What is required:
Using the course description for French 118A, answer these short questions.
(a) In which room does the class meet, and on which days?
(b) In what language is all the work conducted?
(c) Which princesses are represented in the texts to be read?

Supplied passage:
####################

The Marginal at the Center

FRENCH 118A :  Eighteenth-Century Literature
Fall 2024
Class No: 31193
Dwinelle 134
TU, TH
Susan A. Maslan
12:30 PM - 1:59 PM

All work conducted in French.

In this course, we will consider important literary representations of those who were conceived of as marginal, as outsiders, as unwanted, or even as unrepresentable. We will read texts that represent enslaved Persians, Peruvian princesses, Tahitians, extra-terrestrials, and those very familiar outsiders, that is women and children. We will think about the unexpected centrality of such figures to the enlightenment, to the ways in which writers and philosophers sought to analyze and critique their own society and even to the ways they sought to understand what humanity was. Working with these texts will allow us to ask primordial questions about what is natural and what is social, what is just and what is unjust, how and why social, political, and economic inequality characterize the worlds we inhabit, how Europe engaged with, imagined, and sometimes oppressed the non-European world and how such engagement shaped French identity.

####################

Information provided:
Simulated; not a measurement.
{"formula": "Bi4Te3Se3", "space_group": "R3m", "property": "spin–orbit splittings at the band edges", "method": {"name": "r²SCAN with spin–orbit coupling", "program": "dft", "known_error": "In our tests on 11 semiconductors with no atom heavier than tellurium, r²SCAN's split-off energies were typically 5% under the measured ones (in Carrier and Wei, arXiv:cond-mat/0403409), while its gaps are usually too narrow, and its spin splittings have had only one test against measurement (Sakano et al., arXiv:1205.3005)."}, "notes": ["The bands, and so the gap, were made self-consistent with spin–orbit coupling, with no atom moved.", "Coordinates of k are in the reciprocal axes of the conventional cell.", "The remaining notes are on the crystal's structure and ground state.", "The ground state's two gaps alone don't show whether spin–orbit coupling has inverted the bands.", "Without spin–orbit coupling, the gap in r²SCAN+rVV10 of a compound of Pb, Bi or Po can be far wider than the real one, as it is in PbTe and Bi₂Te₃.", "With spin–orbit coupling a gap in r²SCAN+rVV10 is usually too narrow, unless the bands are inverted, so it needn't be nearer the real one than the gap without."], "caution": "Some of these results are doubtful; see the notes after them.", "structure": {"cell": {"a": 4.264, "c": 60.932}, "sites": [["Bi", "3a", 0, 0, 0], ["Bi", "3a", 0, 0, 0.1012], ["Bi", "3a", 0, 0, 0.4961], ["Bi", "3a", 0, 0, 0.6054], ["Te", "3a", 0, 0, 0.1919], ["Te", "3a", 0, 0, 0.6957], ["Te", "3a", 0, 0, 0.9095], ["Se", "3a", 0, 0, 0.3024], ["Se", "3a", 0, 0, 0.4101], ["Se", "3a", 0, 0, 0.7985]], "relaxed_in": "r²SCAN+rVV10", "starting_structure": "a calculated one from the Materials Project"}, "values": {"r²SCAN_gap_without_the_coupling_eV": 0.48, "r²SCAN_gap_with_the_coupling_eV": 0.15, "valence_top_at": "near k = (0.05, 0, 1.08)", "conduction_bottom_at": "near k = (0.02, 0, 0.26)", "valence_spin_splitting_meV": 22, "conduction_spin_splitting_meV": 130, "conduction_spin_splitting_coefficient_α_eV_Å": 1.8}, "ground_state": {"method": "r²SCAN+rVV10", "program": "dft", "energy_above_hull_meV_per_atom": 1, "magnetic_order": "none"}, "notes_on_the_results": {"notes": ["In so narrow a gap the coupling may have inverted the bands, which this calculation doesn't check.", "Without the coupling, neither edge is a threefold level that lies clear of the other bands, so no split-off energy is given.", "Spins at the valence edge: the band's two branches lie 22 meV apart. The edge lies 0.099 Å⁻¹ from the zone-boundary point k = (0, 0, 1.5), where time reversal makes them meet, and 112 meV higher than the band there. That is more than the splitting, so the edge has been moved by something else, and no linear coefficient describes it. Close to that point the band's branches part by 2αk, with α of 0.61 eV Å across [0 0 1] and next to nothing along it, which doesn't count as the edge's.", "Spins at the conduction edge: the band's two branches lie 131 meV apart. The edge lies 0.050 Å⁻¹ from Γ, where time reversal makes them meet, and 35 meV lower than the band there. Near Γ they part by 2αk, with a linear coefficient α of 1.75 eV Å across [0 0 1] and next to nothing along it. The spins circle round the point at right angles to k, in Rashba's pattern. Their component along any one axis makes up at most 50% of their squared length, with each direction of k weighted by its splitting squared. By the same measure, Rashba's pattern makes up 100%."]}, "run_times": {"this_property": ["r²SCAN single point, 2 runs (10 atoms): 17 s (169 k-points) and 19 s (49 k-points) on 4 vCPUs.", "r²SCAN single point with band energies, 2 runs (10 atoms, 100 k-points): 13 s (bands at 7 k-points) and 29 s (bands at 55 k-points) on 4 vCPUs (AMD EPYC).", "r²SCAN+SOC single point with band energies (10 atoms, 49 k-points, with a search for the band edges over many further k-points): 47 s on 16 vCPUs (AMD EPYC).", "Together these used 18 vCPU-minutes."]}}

####################

Exercise solution:
(a) Dwinelle 134, on TU and TH
(b) French
(c) Peruvian princesses